Road map requires Internet Service Providers to get ready by December 2011

November 13, 2010 10:15 pm | Updated 10:15 pm IST - KOCHI:

All the committees and working groups forming part of the IPv6 Task Force that will oversee the country's transition to a ‘new' global web-address protocol are expected to be in place by this month-end.

Deadlines have been set for different stakeholders to prepare themselves for the major change, and a road map spelling out the details of the migration from Internet Protocol version 4 (IPv4) to Internet Protocol version 6 (IPv6) was officially released in July.

Version 4 of the protocol, which has so far been dominantly used on the Internet, is made up of a set of numbers that help to identify web addresses, besides facilitating communication from one point to the other. As the Internet grew phenomenally, the sets of numbers that could be used as digital addresses started getting exhausted, making it imperative that a new and expanded system with the potential for a tremendously larger number of unique addresses be deployed to keep it going. The world will run out of IPv4 addresses in a matter of months, experts say.

It is, however, not as if the IPv4 system would be shut down to make way for the new one. Both systems will co-exist; the future will however belong to the IPv6 system which has slowly been gaining global acceptance in recent years. Meanwhile, various techniques will be used to facilitate communication between the two. Isolated IPv6 networks will also have to communicate with each other using the IPv4 networks till they gain ground.

The National IPv6 Deployment Road Map detailed the creation of the Task Force which was to have several committees and working groups to pave the way for this transition, a major technical challenge for infrastructure and service providers in the country besides the government itself. It will be very difficult, “if not impossible,” to acquire new IPv4 addresses after mid-2012.
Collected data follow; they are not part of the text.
I4/mmm In(110) contact on Fm-3m Rb2Te(111) by ML-r2SCAN+rVV10 with HSE06 band edges (remark: this method failed a lab check) → electron barrier 0.83 eV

# Output of a DFT surrogate for known or invented materials (not first-principles results)

ML-r²SCAN+U shifted to the HSE06 gap run on Li5ScO4 (Pbca) finished: theoretical maximum power conversion efficiency of a 0.5 μm thick solar cell from direct absorption = 0 %
ML-r²SCAN+rVV10 shifted to the HSE06 gap run on RbLiZrSe3 (P21/m) finished: theoretical maximum power conversion efficiency of a 0.5 μm thick solar cell from direct absorption = 21 %
ML-r²SCAN+rVV10 shifted to the HSE06 gap run on Si15H16O5 (P-1) finished: theoretical maximum power conversion efficiency of a 0.5 μm thick solar cell from direct absorption = 3 %
ML-r²SCAN shifted to the HSE06 gap run on LuSc2Bi3O9 (Pmmm) finished: theoretical maximum power conversion efficiency of a 0.5 μm thick solar cell from direct absorption = 0 %
ML-r²SCAN shifted to the HSE06 gap run on LaPt2InO6 (R3) finished: theoretical maximum power conversion efficiency of a 0.5 μm thick solar cell from direct absorption = 13 %
ML-r²SCAN+U shifted to the HSE06 gap run on Cs3BiNi2O6 (P2_1) finished: theoretical maximum power conversion efficiency of a 0.5 μm thick solar cell from direct absorption = 10 %
ML-r²SCAN+rVV10 shifted to the HSE06 gap run on C12H16Rb2N12O16Zn (C2/m) finished: theoretical maximum power conversion efficiency of a 0.5 μm thick solar cell from direct absorption = 0 %
ML-r²SCAN shifted to the HSE06 gap run on orthorhombic perovskite SmScO3 finished: theoretical maximum power conversion efficiency of a 0.5 μm thick solar cell from direct absorption = 0 %
ML-r²SCAN+rVV10 shifted to the HSE06 gap run on C2H6N2S (P-1) finished: theoretical maximum power conversion efficiency of a 0.5 μm thick solar cell from direct absorption = 0 %
ML-r²SCAN+rVV10 shifted to the HSE06 gap run on PtTe2Cl6 (P-1) finished: theoretical maximum power conversion efficiency of a 0.5 μm thick solar cell from direct absorption = 6 %
ML-r²SCAN+U+rVV10 shifted to the HSE06 gap run on Cs3Cr3I2Cl9 (R-3c) finished: theoretical maximum power conversion efficiency of a 0.5 μm thick solar cell from direct absorption = 10 %
ML-r²SCAN shifted to the HSE06 gap run on Rb5Ta3Nb3O18 (P-1) finished: theoretical maximum power conversion efficiency of a 0.5 μm thick solar cell from direct absorption = 13 %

At the ML-r2SCAN+U level, a neutral missing Sr atom in Sr$_2$NiPtO$_6$ in P2$_1$/c, no. 14 (Sr-rich) shows a total magnetic moment change ΔM of 0.51 μB. According to ML-r2SCAN, a neutral missing Ag atom in Y$_2$ScAgC in P4/mmm, no. 123 (Ag-rich) has a total magnetic moment change ΔM of 0.00 μB. At the ML-r2SCAN level, a neutral Ho vacancy in Ho2GeO4(CO3) in P-1 (Ho-rich) (remark: 4f moments left out) shows a total magnetic moment change ΔM of 1.24 μB. At the ML-r2SCAN level, a neutral missing Ta atom in In$_3$TaSe$_3$S in R3m, no. 160 (Ta-rich) shows a total magnetic moment change ΔM of 1.06 μB. According to ML-r2SCAN, a neutral missing Ta atom in Ni$_2$TaGe in Fm-3m, no. 225 (Ta-rich) has a total magnetic moment change ΔM of 0.01 μB. According to ML-r2SCAN, a neutral missing Sb atom in HfRhSb in F-43m, no. 216 (Sb-rich) has a total magnetic moment change ΔM of 1.00 μB. According to ML-r2SCAN+rVV10, a neutral Pd vacancy in CPd3 in P21/m (Pd-rich) has a total magnetic moment change ΔM of 0.00 μB. At the ML-r2SCAN level, a neutral missing W atom in YWC$_2$ in Pnma, no. 62 (W-rich) shows a total magnetic moment change ΔM of 0.00 μB. According to ML-r2SCAN+rVV10, a neutral missing S atom in AlS in P6$_3$/mmc, no. 194 (S-rich) has a total magnetic moment change ΔM of 0.01 μB. According to ML-r2SCAN, a neutral Ni vacancy in NiMg3Ti4O12 in I4mm (Ni-rich) has a total magnetic moment change ΔM of 0.75 μB. According to ML-r2SCAN+rVV10, a neutral missing Ba atom in BaCdTe$_2$ in R3m, no. 160 (Ba-rich) has a total magnetic moment change ΔM of 0.00 μB. At the ML-r2SCAN level, a neutral missing Zn atom in MgCu$_4$Zn in F-43m, no. 216 (Zn-rich) shows a total magnetic moment change ΔM of -0.01 μB. At the ML-r2SCAN level, a neutral missing vanadium atom in Rh$_2$VMn in I4/mmm, no. 139 (V-rich) shows a total magnetic moment change ΔM of 2.09 μB. According to ML-r2SCAN, a neutral P vacancy in InP4 in P3121 (P-rich) has a total magnetic moment change ΔM of 0.74 μB. At the ML-r2SCAN level, a neutral missing In atom in SrIn$_2$Se$_6$ in Cmce, no. 64 (In-rich) shows a total magnetic moment change ΔM of 1.00 μB. According to ML-r2SCAN, a neutral missing Mg atom in cubic MgO$_2$ (Mg-rich) has a total magnetic moment change ΔM of 2.20 μB. According to ML-r2SCAN+U, a neutral missing Sr atom in Sr$_3$Zn$_2$O$_8$ in R-3m, no. 166 (Sr-rich) has a total magnetic moment change ΔM of 1.67 μB. According to ML-r2SCAN, a neutral missing Ge atom in Sc$_6$Ge$_3$S$_{14}$ in P3, no. 143 (Ge-rich) has a total magnetic moment change ΔM of 0.01 μB. At the ML-r2SCAN level, a neutral missing Bi atom in Ca$_2$BiO$_2$(PO$_4$) in Cmc2$_1$, no. 36 (Bi-rich) shows a total magnetic moment change ΔM of 0.99 μB. At the ML-r2SCAN level, a neutral missing In atom in Cu$_2$InAlTe$_4$ in I-4, no. 82 (In-rich) shows a total magnetic moment change ΔM of 0.81 μB. According to ML-r2SCAN, a neutral V vacancy in BaTa2V2O11 in R-3m (V-rich) has a total magnetic moment change ΔM of 1.02 μB. At the ML-r2SCAN level, a neutral missing La atom in La$_2$Ti$_3$O$_9$ in C2/m, no. 12 (La-rich) shows a total magnetic moment change ΔM of 0.99 μB. At the ML-r2SCAN level, a neutral missing As atom in ZrAs in I4$_1$md, no. 109 (As-rich) shows a total magnetic moment change ΔM of -0.01 μB. According to ML-r2SCAN, a neutral missing C atom in Cr$_2$C in Pbcn, no. 60 (C-rich) has a total magnetic moment change ΔM of 1.17 μB.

Compound & Method & Remark & ΔE_form [eV atom⁻¹] \\
\hline
Ge₀.₅₉Al₀.₄₁O₁.₇₉₅ glass & ML-r2SCAN & a learned potential made the glass & -2.48 \\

The ML-estimated elastic constant C11 of Fe2.925Ca0.081Mg0.069Al1.9Si2.97Ge0.03O12 equals 301 gigapascals.
Hi all, just a reminder that the ML-estimated C_11 of C0.98B0.02 is 1034 GPa.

Surrogate-model predictions (not simulated directly).

According to ML-HSE06 with spin–orbit coupling, the In0.25Al0.75As0.125P0.875/CdMgS (Cd fraction 0.125) interface on GaAs(001) (remark: this method failed a lab check) has a hole barrier from the first layer into the second of 1.76 eV.
According to ML-DFT-HSE06, ordered MgTe0.8S0.2 (space group P3m1, trigonal) has an estimated band gap of 2.48 eV.
At the ML-DFT-r2SCAN level, the (100) surface of Li7O3 (space group Pmmn) shows an adsorption energy of OOH by r2SCAN of 1.80 eV.
At the ML-r²SCAN+U level, BaMoF5 (barium molybdenum fluoride) (space group C2/c, monoclinic) shows a hole mass of 17.0 m_e.
According to ML-HSE06 with spin–orbit coupling, the InAs/CdSSe (Se fraction 0.5625) interface on GaSb(110) (remark: this method failed a lab check) has an electron barrier from the first layer into the second of 0.30 eV.
At the ML-r²SCAN+rVV10 on a learned potential's paths level, zinc vacancy hopping in ZnAl2SnAs4 (zinc aluminum tin arsenide) (space group I-42m, tetragonal) (ion charge: 2, path: the easiest) shows a migration barrier of 1.86 eV.
According to ML-r²SCAN+rVV10, Sr3B2Se6 (space group C2/c, monoclinic) has a hole mass of 1.00 m_e.
At the ML-DFT-r2SCAN level, Dy2AuAl6Si4 (dysprosium gold aluminum silicide) (space group R-3m, rhombohedral) (remark: 4f levels left out) shows an estimated band gap of 0.00 eV.
At the ML-r²SCAN+U level, the (101) surface of CaCr2O4 (space group Pmmn) (from the bulk band edges) shows an ionization energy of 5.31 eV.
At the ML-r²SCAN+rVV10 level, bilayer PdSbS (remark: this method failed a lab check) shows a work of separation of 0.504 J/m².
According to ML-DFT-r2SCAN, GdMg4TeO (space group I4mm, tetragonal) has a formation energy of -1.10 eV/atom.
According to ML-DFT-r2SCAN, Th2Si (space group P6222) has an estimated band gap of 0.00 eV.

Predictions of a model fitted to DFT for possibly hypothetical materials (not calculations).

Crystal; Symmetry; Method; Remark; Result
Fe₄ZnNbMn₄O₁₆; F4̄3m, no. 216; ML-r²SCAN+U; -; electron effective mass 2.07 m_e
Mn₂LaKO₆; Fm3̄m, no. 225; ML-HSE06; -; predicted band gap 1.75 eV
NaMgF₃(001)/Bi₂In₄S₉(100) heterojunction; -; ML-r²SCAN+rVV10 with HSE06 band edges; -; valence offset (film less substrate) -3.80 eV
amorphous Si80P12Ti8; -; ML-r2SCAN; "a learned potential made the glass; the modulus is about 15% above a fully relaxed glass's"; Young's modulus 99 GPa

Predictions of a model fitted to DFT for known or invented materials (not simulated directly):

ML-r2SCAN with spin–orbit coupling gives BaLi2Te2 (I4/mmm, tetragonal) a spin-splitting parameter α of the conduction band of 0.000 eV Å.
ML-r2SCAN with spin–orbit coupling gives Cs16KRb3Cl20 (Immm) a r²SCAN energy gap with spin-orbit interaction of 5.3 eV.
ML-r²SCAN gives Sr3AlGe3 (C2/m) an absorptive part ε_2 of the interband dielectric function averaged from 800 to 2500 nm of 15.
ML-DD-r2SCANH with spin-orbit coupling gives Al2GaFe6Ir3O18 (P3m1) a DD-r2SCANH minimum direct gap minus fundamental gap of 0.06 eV.
ML-r²SCAN gives Cr2CaC2 (I4/mmm, tetragonal) a hyperbolic window width of 0.00 eV.
ML-r2SCAN+rVV10 gives Ge6H6N4O2 (P-1, triclinic) an elastic stiffness C33 of 40 GPa.
ML-r²SCAN predicts that Sn2V8AlTi3 (Cmmm, orthorhombic) has a volume-normalized absorption cross section of a small nanosphere in water (700–1350 nm) of 4.3 μm²/μm³.
ML-r2SCAN with spin–orbit coupling gives FrAg3Te8W9Se12 (C2/m, monoclinic) a r²SCAN energy gap with spin-orbit interaction of 0.7 eV.
ML-r²SCAN predicts that GaZrAu2 (Fm-3m, cubic) has an imaginary part of the dielectric constant at a wavelength of 633 nm of 25.
ML-r2SCAN+rVV10 gives Th4CaTe5 (I4/m, tetragonal) an imaginary part of the interband dielectric function at 1.25 eV of 6.
ML-rev-vdW-DF2 predicts that Ga7AsTe20 (Cm, monoclinic) has a density of 5.7 g/cm^3.
ML-r2SCAN+rVV10 gives Ca3ZnP (P21/m) an elastic stiffness C44 of 22 GPa.
ML-r²SCAN gives ZnHgLi2F6 (Fm-3m, cubic) an energy separation between the two highest valence bands of 0.01 eV.
ML-r²SCAN predicts that YAu9Mn2 (P4/mmm, tetragonal) has an electrical resistivity times electron mean free path (ρ·λ) for transport along the best axis of 14 ×10⁻¹⁶ Ω m².
ML-r2SCAN+rVV10 predicts that BrCl2 (Amm2, orthorhombic) has a cell volume per atom of 30 Å^3/atom.
ML-r²SCAN gives Si4Hg3Rh (P4/mmm) an E_coh of 3.0 eV per atom.
ML-r2SCAN+U+rVV10 gives UNaRb2Br6 (P21/c, monoclinic) a spacing between the uppermost valence band and the next one of like spin of 0.00 eV.
ML-r2SCAN+rVV10 gives tetragonal GeO2(110)/tetragonal InGaAs2(112) [zincblende (110)] an interface dipole Δ of 1.3 eV.
ML-r²SCAN predicts that Ga4AuY5 (P4/mmm, tetragonal) has an average elastic wave velocity v_m of 2.5 km s⁻¹.
ML-r²SCAN gives IrEu2NaO6 (P21/c, monoclinic) a vibrational contribution to the free energy at 200 K of 43 meV per atom.
ML-r2SCAN+rVV10 predicts that melt-quenched amorphous 62.6TeO2–22.7P2O5–14.7HfO2 (mol%) (remark: a learned potential made the glass) has a ⟨CN_cation⟩ of 4.4.
ML-r²SCAN predicts that Hg2W (P-3m1) has an imaginary part of the interband dielectric function at 0.75 eV of 43.
ML-r²SCAN predicts that La2Pd6Se (R-3m) has a universal anisotropy index A^U of 0.8.
ML-r2SCAN+rVV10 gives Zn(0001) on KBr(110) (rock salt structure) (remark: this method failed a lab check) a work of adhesion (capped at twice the metal surface energy) of 0.34 J/m².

The Task Force was to be made up of officials from the Departments of Telecommunications and Information Technology, organisations such as the National Internet Exchange of India, the Education and Research Network and the National Informatics Centre, as well as various other Central and State government departments and agencies, and representatives of telecom and Internet service providers, educational institutions, industry associations, equipment vendors and content providers, software vendors and cable TV industry representatives, apart from the IPv6 Forum.

Though the extent of progress achieved by the big Internet Service Providers (ISPs) to get themselves ready for the transition seemed to vary, R.M. Agarwal, Deputy Director-General, Telecommunication Engineering Centre, expressed confidence in their being able to meet the December, 2011 deadline.

He told The Hindu that preparatory to the change, the ISPs were also ‘taking care' of issues like acquiring enough IPv6 address blocks, resources that are apportioned internationally to networks in different regions of the world.

While some of the big ISPs were already in a position to offer IPv6 connectivity, the small and medium ISPs were not prepared for transition “because they are dependent on their upstream larger service providers in the chain,” the report had said. They would follow suit once the large service providers migrated to IPv6. All important Central government Ministries appointed nodal officers to get set for the transition, Mr. Agarwal said. All Central and State government Ministries and Departments, including its public sector units, are expected to switch over to IPv6 by March 2012.

The road map had suggested that a national centre of excellence, ‘Indian IPv6 Centre for Innovation,' be created to take over the activities of the Task Force in the long run. A separate ‘Transition Pipe,' which will channel traffic from one IPv6 network to another, has been suggested, especially by the ISPs. “The working group concerned will take up this issue with all stakeholders,” Mr. Agarwal said.